What the task requires:
Select, from the material below, each line with "r²SCAN" in it.

:: Source material ::

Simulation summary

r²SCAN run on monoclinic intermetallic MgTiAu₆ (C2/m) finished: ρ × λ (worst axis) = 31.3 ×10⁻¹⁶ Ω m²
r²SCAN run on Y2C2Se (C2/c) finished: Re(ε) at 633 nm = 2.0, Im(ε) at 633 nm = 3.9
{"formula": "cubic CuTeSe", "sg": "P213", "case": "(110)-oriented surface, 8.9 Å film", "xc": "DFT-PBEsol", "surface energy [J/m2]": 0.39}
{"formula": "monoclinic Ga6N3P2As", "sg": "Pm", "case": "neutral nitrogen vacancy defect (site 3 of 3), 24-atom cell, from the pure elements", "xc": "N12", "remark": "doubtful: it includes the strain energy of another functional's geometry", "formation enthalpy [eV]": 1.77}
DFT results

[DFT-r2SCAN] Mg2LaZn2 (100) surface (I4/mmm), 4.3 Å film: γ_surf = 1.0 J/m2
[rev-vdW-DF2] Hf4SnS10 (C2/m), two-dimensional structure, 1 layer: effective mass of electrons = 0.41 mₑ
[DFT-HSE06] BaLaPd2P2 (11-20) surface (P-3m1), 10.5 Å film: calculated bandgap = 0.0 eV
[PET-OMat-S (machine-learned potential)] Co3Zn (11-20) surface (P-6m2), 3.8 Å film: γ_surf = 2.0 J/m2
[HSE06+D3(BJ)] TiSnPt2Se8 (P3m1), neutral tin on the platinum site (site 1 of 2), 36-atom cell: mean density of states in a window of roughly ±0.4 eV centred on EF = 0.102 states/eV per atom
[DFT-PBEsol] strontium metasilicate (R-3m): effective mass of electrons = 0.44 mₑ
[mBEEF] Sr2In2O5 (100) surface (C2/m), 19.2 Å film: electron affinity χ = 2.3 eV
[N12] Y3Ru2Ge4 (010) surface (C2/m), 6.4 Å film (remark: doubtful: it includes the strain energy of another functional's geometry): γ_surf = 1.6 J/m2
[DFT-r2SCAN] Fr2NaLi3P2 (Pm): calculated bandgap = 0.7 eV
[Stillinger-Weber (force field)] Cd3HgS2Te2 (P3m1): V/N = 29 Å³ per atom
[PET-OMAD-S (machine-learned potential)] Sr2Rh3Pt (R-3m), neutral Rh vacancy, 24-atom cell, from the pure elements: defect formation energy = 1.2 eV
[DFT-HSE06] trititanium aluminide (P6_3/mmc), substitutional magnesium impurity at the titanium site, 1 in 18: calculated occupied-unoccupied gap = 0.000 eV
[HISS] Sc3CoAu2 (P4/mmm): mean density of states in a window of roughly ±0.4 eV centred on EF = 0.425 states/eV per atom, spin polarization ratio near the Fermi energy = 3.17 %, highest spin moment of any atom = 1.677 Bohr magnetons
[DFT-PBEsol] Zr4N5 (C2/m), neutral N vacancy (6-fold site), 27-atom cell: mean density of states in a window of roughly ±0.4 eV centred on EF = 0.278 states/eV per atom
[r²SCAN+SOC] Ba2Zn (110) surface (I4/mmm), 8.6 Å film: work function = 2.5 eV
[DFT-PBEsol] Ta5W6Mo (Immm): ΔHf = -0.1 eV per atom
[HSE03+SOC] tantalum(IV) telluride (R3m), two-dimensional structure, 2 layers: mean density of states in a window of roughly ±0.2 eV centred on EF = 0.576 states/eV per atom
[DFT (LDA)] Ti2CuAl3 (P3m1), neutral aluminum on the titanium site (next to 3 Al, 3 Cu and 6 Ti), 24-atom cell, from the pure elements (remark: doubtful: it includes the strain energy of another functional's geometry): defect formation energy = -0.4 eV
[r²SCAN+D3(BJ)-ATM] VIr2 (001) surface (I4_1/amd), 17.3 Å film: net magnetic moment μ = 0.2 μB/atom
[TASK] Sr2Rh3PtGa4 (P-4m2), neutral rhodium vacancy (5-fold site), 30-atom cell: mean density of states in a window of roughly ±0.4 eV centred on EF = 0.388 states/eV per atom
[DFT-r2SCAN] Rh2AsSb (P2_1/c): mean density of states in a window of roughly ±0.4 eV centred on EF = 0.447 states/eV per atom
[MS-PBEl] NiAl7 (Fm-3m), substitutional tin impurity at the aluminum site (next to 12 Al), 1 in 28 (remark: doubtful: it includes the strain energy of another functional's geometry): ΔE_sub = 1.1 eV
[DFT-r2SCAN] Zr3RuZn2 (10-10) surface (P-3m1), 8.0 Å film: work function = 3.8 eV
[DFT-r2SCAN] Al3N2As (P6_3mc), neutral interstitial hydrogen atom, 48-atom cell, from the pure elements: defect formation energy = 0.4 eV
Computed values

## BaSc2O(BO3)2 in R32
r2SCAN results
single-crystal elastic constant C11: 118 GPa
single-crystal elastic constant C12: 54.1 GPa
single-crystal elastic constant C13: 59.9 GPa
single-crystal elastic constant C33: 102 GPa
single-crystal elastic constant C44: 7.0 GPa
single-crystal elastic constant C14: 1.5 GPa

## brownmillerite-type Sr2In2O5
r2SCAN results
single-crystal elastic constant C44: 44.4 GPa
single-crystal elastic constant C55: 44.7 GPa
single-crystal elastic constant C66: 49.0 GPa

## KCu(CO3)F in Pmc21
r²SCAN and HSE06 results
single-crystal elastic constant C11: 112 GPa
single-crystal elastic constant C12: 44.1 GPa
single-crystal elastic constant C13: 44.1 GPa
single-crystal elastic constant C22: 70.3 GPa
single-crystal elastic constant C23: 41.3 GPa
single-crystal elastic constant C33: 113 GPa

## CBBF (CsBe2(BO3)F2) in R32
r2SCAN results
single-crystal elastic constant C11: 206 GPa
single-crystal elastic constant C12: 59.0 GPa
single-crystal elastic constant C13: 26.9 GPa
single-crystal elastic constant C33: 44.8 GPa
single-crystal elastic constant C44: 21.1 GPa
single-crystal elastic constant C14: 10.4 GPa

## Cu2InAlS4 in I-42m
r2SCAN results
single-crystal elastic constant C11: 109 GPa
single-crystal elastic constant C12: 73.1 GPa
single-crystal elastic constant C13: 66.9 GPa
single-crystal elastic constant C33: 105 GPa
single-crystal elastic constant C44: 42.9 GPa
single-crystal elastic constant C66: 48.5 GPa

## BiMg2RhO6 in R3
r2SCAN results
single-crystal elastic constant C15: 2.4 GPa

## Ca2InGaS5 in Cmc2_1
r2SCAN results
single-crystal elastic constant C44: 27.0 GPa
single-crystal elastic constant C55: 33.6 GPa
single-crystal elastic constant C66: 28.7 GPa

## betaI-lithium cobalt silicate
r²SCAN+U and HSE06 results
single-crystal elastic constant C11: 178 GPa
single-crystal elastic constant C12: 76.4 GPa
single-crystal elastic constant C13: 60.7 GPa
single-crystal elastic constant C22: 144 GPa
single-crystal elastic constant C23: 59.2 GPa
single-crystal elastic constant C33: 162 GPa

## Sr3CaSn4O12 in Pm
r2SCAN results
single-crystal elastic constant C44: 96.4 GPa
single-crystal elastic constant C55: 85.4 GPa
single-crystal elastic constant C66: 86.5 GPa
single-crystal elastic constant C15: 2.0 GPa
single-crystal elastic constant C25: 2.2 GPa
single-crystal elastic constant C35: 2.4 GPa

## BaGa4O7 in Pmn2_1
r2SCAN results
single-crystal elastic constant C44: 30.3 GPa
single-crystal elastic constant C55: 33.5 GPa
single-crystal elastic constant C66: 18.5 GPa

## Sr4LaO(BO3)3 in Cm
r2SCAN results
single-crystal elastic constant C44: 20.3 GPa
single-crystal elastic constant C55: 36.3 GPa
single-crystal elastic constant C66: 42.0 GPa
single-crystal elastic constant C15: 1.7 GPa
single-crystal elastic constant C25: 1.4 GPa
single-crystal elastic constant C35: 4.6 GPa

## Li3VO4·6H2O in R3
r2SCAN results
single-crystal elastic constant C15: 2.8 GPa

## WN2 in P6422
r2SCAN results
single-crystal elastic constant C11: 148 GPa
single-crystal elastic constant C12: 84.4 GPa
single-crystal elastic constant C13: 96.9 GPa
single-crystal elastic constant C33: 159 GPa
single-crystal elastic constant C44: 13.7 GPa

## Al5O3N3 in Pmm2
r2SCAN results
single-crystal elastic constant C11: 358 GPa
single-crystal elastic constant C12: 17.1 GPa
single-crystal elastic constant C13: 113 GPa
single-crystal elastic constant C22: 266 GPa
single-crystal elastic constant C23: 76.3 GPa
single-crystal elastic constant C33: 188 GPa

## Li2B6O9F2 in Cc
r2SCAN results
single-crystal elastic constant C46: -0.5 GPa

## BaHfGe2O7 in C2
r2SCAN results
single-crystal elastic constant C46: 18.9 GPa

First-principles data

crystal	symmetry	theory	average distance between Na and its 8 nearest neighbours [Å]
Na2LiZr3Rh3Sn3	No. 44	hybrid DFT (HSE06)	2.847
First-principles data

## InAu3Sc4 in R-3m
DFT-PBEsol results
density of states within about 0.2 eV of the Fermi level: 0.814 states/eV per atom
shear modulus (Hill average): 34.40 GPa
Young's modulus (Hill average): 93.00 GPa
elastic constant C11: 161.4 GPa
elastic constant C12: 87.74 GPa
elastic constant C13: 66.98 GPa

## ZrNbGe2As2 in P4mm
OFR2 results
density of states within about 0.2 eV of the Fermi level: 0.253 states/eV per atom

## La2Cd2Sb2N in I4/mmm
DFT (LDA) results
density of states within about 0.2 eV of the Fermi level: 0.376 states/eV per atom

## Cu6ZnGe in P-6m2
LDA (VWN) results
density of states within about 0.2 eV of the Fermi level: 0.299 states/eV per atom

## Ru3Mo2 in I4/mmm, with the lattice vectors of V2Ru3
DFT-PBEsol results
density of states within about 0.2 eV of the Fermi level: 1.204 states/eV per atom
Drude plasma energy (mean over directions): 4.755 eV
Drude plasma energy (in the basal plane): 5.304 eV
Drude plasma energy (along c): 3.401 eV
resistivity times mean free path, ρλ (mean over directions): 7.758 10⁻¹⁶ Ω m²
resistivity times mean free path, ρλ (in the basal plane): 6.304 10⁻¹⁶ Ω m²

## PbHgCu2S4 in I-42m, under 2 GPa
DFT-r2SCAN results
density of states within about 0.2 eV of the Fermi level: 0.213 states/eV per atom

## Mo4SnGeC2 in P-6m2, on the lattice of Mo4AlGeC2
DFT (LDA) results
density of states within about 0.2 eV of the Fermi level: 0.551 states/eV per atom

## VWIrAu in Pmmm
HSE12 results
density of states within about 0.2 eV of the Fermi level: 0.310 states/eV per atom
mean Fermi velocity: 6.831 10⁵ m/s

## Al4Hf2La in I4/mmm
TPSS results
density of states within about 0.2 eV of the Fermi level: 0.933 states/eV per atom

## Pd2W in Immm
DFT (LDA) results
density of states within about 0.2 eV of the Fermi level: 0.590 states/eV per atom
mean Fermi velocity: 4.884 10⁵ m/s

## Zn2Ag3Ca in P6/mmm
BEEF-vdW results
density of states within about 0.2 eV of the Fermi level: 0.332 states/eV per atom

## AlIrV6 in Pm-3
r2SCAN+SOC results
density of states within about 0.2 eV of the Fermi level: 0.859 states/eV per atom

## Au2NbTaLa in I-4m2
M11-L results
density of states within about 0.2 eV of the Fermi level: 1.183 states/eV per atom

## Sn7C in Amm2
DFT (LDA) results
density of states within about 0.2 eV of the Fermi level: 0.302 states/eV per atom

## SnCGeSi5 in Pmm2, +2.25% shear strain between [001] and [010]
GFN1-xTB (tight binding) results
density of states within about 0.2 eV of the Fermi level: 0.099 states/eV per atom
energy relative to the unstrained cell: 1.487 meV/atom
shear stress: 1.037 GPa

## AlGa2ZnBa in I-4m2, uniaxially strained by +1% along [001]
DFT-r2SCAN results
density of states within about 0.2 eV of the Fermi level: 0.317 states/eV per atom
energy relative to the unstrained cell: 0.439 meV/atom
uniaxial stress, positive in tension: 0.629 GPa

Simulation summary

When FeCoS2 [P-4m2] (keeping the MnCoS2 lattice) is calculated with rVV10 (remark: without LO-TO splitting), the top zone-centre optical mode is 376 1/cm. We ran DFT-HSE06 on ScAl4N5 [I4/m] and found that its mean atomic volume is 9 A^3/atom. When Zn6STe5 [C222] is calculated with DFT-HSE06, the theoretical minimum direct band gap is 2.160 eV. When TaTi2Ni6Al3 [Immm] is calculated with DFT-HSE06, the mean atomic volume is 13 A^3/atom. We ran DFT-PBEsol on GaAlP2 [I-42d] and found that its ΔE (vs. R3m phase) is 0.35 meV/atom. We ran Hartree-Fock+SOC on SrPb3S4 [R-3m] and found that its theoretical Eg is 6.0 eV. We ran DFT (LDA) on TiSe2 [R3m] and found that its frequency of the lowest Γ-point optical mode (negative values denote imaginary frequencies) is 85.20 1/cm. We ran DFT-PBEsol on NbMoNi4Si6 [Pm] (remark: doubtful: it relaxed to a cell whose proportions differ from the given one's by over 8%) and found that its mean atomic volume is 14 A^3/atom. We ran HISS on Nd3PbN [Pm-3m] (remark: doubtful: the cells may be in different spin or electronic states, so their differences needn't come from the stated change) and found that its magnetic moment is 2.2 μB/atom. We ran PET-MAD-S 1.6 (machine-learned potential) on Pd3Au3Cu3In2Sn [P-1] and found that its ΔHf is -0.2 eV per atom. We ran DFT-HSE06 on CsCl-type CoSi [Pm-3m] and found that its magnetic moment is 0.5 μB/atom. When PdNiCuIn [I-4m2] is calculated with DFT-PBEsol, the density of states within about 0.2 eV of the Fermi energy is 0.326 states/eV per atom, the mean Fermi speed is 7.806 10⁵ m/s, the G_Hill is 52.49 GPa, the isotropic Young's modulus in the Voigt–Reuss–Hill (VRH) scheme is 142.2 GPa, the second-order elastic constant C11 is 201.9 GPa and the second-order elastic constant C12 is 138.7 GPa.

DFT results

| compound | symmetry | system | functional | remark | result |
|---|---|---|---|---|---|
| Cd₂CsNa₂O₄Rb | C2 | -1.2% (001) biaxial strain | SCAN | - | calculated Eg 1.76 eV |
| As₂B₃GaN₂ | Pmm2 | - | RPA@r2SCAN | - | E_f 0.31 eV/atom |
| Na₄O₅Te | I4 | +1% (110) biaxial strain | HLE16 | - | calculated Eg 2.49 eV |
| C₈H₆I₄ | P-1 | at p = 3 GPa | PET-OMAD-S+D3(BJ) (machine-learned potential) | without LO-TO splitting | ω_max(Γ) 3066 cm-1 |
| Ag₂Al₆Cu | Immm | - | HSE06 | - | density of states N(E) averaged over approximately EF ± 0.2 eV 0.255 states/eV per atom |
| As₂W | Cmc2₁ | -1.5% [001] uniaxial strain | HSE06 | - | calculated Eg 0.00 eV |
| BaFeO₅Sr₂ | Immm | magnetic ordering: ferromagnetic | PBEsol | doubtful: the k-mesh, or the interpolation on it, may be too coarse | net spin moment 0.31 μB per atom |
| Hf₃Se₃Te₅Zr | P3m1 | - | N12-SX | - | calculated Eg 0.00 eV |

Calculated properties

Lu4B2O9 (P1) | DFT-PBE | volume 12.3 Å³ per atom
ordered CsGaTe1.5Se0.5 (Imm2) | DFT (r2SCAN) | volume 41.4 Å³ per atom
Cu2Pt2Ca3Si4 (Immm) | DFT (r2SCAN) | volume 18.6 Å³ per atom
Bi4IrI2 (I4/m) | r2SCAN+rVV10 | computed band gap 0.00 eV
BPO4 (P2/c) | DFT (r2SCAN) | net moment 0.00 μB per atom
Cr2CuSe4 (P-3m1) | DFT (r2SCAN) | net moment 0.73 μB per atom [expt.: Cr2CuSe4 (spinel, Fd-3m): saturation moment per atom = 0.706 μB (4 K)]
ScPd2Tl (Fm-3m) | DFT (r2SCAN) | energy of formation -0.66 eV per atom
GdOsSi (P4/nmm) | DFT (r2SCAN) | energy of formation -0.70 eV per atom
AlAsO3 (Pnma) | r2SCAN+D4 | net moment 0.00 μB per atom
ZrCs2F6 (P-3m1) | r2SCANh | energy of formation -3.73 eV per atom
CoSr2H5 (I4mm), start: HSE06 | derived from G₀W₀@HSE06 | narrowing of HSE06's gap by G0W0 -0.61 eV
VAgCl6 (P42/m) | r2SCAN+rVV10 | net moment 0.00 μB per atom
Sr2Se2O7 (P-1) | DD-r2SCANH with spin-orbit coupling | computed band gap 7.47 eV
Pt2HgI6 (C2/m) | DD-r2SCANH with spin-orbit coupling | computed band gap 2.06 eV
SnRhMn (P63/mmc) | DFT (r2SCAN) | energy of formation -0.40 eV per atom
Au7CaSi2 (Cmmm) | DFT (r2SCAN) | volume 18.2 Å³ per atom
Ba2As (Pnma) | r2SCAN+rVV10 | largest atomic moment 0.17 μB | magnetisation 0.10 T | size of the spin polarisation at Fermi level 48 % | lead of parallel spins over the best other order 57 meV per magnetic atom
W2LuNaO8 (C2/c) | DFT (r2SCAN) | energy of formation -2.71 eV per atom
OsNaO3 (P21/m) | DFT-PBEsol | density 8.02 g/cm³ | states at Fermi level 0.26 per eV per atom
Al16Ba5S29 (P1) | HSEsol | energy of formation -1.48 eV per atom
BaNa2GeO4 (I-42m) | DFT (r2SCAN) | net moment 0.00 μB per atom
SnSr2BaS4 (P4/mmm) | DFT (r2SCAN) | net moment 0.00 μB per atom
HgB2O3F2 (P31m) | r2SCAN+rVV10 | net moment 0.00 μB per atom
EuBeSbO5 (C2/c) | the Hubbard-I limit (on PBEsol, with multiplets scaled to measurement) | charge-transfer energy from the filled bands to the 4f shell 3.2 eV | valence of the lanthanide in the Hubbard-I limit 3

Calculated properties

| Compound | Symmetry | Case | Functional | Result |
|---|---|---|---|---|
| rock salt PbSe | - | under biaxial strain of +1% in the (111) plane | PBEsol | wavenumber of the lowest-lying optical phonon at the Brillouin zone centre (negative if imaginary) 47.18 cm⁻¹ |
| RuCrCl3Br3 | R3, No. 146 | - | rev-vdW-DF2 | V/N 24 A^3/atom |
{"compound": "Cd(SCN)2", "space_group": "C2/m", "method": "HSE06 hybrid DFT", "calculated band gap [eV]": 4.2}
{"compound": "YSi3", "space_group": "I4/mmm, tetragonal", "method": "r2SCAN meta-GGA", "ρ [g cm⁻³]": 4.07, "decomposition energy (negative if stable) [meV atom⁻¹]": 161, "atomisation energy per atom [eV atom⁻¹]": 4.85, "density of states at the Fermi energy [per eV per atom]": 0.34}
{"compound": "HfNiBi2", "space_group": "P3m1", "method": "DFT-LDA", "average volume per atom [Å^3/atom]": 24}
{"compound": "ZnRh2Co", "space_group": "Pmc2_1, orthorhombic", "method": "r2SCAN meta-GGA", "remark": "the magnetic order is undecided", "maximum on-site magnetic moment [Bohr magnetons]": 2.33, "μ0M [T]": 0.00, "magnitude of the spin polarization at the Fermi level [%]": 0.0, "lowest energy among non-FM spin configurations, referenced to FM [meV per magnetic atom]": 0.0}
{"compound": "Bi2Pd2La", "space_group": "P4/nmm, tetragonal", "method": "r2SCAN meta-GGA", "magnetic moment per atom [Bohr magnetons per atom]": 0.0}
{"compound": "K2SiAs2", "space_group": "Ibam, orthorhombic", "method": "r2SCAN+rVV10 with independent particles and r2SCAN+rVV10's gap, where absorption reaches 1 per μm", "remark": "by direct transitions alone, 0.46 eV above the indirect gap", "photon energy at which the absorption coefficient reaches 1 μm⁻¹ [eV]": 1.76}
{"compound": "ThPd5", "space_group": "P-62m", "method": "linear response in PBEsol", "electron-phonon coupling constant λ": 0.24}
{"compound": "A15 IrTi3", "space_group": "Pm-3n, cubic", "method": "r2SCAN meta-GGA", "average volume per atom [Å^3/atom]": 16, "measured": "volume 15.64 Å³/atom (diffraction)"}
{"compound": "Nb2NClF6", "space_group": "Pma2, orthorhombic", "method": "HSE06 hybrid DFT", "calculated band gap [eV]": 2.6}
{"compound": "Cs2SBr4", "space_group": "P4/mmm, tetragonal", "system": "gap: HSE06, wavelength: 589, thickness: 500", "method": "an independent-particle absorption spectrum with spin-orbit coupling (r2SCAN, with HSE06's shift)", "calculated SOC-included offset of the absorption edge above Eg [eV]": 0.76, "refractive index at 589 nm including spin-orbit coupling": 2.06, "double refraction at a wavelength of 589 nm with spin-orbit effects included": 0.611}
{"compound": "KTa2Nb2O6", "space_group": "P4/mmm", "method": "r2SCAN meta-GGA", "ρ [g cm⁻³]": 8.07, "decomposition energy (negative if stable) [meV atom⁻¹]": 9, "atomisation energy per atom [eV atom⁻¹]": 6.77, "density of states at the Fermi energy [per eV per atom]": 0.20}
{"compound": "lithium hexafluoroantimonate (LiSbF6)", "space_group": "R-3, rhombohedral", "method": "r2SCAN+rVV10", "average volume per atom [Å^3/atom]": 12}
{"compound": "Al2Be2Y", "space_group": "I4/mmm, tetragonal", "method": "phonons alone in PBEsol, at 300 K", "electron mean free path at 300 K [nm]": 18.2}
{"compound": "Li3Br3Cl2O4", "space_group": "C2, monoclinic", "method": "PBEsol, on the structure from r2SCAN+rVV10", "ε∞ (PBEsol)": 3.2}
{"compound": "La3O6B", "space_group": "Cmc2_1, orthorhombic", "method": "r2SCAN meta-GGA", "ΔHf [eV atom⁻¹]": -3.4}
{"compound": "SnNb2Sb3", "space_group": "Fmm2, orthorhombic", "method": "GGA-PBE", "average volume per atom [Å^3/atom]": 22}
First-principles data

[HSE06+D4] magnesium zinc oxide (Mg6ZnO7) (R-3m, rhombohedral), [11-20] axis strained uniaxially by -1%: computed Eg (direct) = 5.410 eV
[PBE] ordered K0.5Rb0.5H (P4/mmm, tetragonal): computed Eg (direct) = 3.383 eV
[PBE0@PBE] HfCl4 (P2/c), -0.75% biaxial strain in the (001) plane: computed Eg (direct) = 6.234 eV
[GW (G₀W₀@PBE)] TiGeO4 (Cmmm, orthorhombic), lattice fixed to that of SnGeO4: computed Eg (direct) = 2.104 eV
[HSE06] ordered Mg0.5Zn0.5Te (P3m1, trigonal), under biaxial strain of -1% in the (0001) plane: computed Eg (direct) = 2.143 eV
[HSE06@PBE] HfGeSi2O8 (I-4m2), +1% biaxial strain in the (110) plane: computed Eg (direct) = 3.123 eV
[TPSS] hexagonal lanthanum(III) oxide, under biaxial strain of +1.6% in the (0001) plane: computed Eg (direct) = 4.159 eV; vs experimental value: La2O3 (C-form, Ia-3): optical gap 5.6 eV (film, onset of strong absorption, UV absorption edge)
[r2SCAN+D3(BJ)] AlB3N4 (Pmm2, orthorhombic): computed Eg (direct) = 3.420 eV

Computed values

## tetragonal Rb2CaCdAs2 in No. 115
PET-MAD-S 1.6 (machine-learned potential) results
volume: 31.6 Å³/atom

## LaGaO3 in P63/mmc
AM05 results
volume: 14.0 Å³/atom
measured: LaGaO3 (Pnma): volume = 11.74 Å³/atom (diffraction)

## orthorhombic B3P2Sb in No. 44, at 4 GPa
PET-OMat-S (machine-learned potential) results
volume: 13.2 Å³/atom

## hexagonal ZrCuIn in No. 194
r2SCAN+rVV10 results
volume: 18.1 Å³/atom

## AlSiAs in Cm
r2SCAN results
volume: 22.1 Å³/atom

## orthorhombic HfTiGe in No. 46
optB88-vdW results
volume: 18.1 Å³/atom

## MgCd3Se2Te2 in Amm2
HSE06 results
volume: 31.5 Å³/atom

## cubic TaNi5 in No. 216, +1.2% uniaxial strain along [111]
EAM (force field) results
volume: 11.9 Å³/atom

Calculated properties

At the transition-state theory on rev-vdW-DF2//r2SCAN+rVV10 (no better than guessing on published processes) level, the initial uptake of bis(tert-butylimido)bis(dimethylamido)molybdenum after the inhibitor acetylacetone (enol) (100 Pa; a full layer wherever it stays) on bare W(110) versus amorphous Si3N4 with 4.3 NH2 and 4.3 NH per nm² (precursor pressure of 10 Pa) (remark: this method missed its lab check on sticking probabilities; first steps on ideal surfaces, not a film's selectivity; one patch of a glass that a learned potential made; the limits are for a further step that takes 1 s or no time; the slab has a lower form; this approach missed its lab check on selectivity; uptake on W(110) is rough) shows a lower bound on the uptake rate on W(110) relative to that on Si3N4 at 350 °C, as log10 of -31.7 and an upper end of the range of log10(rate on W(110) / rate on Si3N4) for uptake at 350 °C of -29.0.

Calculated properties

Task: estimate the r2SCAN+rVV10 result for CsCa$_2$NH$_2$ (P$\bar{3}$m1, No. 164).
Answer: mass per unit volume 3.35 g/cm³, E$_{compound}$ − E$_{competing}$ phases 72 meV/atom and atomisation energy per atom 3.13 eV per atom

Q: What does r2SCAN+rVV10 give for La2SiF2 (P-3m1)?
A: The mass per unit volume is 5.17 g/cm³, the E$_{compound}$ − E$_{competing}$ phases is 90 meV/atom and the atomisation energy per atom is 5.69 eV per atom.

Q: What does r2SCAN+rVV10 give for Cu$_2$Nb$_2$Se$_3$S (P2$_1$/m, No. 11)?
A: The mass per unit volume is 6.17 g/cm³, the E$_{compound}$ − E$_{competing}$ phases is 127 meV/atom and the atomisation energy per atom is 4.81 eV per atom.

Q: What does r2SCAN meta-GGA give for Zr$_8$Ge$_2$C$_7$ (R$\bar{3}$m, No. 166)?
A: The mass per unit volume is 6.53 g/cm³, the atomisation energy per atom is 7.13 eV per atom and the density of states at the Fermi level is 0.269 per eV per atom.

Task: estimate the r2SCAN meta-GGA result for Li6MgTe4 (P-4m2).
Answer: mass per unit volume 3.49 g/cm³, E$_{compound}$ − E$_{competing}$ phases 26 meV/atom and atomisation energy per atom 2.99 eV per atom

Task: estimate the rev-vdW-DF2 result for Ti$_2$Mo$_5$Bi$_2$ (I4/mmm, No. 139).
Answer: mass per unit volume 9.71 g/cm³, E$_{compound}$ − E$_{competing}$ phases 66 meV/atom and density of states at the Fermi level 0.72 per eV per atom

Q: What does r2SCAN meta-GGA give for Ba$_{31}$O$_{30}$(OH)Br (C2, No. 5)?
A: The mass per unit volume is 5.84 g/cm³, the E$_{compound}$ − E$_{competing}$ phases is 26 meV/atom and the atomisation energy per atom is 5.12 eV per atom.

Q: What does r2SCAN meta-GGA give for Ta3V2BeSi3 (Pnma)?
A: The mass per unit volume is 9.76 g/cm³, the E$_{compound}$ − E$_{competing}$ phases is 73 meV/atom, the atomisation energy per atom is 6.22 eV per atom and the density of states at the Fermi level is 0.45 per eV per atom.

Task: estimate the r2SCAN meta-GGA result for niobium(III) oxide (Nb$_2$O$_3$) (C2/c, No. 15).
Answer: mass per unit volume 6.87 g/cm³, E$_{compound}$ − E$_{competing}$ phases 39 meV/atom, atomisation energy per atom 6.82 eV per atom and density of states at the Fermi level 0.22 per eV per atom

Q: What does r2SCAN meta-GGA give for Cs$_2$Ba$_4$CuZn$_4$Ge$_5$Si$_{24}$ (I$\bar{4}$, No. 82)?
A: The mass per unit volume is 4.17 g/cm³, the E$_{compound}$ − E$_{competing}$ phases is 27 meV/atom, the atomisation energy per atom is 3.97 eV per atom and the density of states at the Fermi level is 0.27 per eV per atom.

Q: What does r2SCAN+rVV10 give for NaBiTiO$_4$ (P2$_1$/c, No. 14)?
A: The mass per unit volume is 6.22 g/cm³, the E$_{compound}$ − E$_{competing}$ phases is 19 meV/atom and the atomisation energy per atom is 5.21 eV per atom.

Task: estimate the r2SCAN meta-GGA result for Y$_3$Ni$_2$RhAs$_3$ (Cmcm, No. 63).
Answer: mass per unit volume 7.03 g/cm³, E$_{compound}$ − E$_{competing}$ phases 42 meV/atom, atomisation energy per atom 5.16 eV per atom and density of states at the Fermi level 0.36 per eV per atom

:::

Written response:
r²SCAN run on monoclinic intermetallic MgTiAu₆ (C2/m) finished: ρ × λ (worst axis) = 31.3 ×10⁻¹⁶ Ω m²
r²SCAN run on Y2C2Se (C2/c) finished: Re(ε) at 633 nm = 2.0, Im(ε) at 633 nm = 3.9
[r²SCAN+SOC] Ba2Zn (110) surface (I4/mmm), 8.6 Å film: work function = 2.5 eV
[r²SCAN+D3(BJ)-ATM] VIr2 (001) surface (I4_1/amd), 17.3 Å film: net magnetic moment μ = 0.2 μB/atom
r²SCAN and HSE06 results
r²SCAN+U and HSE06 results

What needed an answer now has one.